* _Your goal_
The word "Hill" may appear in some lines of the data; copy every such line.

══════════

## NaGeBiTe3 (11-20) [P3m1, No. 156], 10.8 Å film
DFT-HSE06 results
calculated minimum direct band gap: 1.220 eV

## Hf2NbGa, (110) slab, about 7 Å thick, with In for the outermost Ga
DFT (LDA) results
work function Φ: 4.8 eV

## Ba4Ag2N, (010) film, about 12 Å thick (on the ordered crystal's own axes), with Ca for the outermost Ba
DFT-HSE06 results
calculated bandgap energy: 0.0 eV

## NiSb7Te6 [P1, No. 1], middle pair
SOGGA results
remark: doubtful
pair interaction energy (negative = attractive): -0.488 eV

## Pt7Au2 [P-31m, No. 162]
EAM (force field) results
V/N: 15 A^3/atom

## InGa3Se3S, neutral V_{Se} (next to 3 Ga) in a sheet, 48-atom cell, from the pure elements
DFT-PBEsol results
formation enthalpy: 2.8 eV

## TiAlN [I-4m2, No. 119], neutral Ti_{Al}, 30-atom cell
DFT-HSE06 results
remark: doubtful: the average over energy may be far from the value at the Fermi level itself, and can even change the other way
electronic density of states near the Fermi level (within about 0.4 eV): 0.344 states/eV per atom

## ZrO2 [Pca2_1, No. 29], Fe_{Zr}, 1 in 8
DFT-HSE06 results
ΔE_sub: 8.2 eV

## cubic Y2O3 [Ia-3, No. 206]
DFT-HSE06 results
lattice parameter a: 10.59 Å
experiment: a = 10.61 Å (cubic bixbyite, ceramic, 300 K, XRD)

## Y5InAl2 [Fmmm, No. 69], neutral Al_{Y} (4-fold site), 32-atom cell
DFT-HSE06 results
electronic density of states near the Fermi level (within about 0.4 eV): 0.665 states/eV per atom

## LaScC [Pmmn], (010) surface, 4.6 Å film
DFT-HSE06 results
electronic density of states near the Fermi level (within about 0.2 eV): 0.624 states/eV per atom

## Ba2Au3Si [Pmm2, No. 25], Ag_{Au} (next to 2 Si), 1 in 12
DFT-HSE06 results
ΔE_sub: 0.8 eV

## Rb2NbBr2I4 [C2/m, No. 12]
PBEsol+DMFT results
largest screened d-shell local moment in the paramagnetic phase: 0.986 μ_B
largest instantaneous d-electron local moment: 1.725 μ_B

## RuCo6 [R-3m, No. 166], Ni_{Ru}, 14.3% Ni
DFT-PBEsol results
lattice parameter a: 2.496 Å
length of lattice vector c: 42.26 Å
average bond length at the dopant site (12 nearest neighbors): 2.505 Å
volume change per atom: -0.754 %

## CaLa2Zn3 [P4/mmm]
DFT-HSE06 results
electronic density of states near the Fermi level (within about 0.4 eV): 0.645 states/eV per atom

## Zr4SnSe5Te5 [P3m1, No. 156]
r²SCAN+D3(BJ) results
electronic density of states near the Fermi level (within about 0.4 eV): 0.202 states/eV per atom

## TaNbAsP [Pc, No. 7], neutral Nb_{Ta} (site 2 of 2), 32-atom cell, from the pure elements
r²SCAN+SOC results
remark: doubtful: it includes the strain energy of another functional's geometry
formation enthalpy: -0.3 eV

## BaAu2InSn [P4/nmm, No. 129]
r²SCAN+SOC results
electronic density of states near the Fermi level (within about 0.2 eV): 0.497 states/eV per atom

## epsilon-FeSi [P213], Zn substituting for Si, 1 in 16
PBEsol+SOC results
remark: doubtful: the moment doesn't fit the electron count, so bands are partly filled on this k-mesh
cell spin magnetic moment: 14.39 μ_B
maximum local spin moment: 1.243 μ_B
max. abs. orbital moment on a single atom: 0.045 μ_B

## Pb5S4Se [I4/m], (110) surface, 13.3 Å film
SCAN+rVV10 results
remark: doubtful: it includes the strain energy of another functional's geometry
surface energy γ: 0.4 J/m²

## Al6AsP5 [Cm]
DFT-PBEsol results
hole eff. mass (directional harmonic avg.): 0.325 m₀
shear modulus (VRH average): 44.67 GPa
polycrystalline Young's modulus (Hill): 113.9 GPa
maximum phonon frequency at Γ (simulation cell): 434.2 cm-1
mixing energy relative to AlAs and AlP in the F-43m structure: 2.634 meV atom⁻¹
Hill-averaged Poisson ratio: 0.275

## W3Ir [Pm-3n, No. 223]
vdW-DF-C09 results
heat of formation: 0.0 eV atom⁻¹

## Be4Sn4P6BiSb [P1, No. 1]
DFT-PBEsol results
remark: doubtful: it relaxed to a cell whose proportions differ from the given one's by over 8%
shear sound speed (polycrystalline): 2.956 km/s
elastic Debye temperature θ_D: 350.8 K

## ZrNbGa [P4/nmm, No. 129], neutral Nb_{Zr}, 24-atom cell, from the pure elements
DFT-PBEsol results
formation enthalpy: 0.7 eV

══════════

* _Result of the exercise_
polycrystalline Young's modulus (Hill): 113.9 GPa
Hill-averaged Poisson ratio: 0.275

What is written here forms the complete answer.